[TASK DESCRIPTION]
Decide whether each of these statements agrees with the announcement about English Language Learners below, answering yes or no and quoting the deciding words of the announcement exactly.
1. The effort is funded jointly by the Carnegie Corporation of New York and the Bill & Melinda Gates Foundation.
2. Kenji Hakuta says that current education tends to make the role of language clear.
3. Andrés Henríquez speaks of the forthcoming implementation of the Common Core in 50 states.

[SELECTED PASSAGE]

CONTACT:  Martha Castellon, Executive Director, Stanford University Program in English Language Learner Education, (650) 248-1177,

COMMENT:  Kenji Hakuta, Lee L. Jacks Professor of Education, Stanford University School of Education, (650) 723-5620,

Prof. Kenji Hakuta


STANFORD – Stanford University researchers today announced the launch of a national initiative to help English Language Learners (ELLs) meet the Common Core State Standards in language arts and mathematics, as well as the emerging frameworks in science education. The Carnegie Corporation of New York and the Bill & Melinda Gates Foundation are jointly funding the effort with a $2 million grant.  

The Stanford-led initiative will seed a national effort to map out and meet the growing academic language and content needs of ELLs as Common Core academic standards are implemented by schools and districts around the nation.  

“The Common Core and the National Academy framework for K-12 science are going to demand high levels of language from students and teachers alike,” said Principal Investigator Kenji Hakuta, co-chair of the national effort. “We owe all students, but especially English language learners, an instructional system that is tightly attuned to the language necessary to succeed in learning. Our current education tends to obscure the role of language, and our project will make the language that kids need to succeed academically much more visible so that it helps guide what goes on in the classroom.”

“Given the shift in America’s demographics, the impact of this work could be enormous,” said Andrés Henríquez, a program officer at the Carnegie Corporation. He pointed to the latest figures from the 2010 U.S. Census that show Hispanics as the fastest-growing population in the U.S., as well as estimates from the U.S. Department of Education that identify 37% of fourth-graders and 21% of eighth-graders as English language learners.

“Considering this growing population of English language learners and the forthcoming implementation of the Common Core in 46 states, we must ensure all students are gaining access to excellent content,” said Henríquez.

[DATA SHOWN]
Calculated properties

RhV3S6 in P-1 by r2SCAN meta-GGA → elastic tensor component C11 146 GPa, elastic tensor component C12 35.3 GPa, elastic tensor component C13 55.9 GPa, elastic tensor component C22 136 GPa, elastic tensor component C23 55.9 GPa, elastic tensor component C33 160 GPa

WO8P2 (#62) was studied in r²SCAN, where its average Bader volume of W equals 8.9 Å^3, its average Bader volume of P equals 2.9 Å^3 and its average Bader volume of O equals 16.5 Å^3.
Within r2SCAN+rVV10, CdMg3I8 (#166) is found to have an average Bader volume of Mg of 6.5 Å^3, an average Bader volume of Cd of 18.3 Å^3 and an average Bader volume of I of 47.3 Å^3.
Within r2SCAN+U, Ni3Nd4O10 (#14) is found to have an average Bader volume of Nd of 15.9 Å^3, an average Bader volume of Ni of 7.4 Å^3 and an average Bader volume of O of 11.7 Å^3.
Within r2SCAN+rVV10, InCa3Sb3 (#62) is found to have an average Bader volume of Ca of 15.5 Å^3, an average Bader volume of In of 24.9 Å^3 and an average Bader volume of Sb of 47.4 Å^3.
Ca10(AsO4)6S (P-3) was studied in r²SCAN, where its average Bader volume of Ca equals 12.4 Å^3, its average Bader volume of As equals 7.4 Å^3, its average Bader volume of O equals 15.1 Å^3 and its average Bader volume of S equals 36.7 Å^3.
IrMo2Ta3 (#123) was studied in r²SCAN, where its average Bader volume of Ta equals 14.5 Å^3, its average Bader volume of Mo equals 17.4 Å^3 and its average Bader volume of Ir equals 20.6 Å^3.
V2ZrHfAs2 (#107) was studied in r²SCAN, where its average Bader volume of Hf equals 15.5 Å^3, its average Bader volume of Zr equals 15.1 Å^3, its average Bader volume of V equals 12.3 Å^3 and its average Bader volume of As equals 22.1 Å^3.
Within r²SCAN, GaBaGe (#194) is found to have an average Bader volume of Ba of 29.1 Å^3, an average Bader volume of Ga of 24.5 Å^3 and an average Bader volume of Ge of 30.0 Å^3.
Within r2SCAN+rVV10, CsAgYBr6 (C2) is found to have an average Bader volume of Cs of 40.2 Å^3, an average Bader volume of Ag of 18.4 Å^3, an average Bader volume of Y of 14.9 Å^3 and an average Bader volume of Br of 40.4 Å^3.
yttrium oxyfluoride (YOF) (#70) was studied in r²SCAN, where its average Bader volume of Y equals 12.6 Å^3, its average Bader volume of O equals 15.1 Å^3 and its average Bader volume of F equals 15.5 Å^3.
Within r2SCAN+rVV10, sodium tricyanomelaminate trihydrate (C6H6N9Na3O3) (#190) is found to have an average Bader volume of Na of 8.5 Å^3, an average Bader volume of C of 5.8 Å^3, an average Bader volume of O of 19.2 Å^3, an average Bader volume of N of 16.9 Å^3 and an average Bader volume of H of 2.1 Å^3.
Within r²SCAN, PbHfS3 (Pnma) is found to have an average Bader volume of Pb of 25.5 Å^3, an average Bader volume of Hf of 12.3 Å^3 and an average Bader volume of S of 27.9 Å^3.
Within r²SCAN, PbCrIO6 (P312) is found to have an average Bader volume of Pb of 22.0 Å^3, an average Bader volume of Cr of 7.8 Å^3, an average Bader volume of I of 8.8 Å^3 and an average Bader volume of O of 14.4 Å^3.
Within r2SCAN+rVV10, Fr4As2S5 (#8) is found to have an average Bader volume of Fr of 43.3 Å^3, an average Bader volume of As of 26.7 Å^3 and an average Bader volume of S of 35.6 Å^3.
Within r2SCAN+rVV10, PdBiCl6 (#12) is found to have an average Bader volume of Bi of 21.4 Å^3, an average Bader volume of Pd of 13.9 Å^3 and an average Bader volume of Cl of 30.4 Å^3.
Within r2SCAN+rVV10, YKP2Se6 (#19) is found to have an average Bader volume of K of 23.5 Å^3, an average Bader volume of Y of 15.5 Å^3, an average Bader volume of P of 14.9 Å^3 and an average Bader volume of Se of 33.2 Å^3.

[ANSWER BELOW]
1. Yes: "The Carnegie Corporation of New York and the Bill & Melinda Gates Foundation are jointly funding the effort".
2. No: "Our current education tends to obscure the role of language".
3. No: "the forthcoming implementation of the Common Core in 46 states".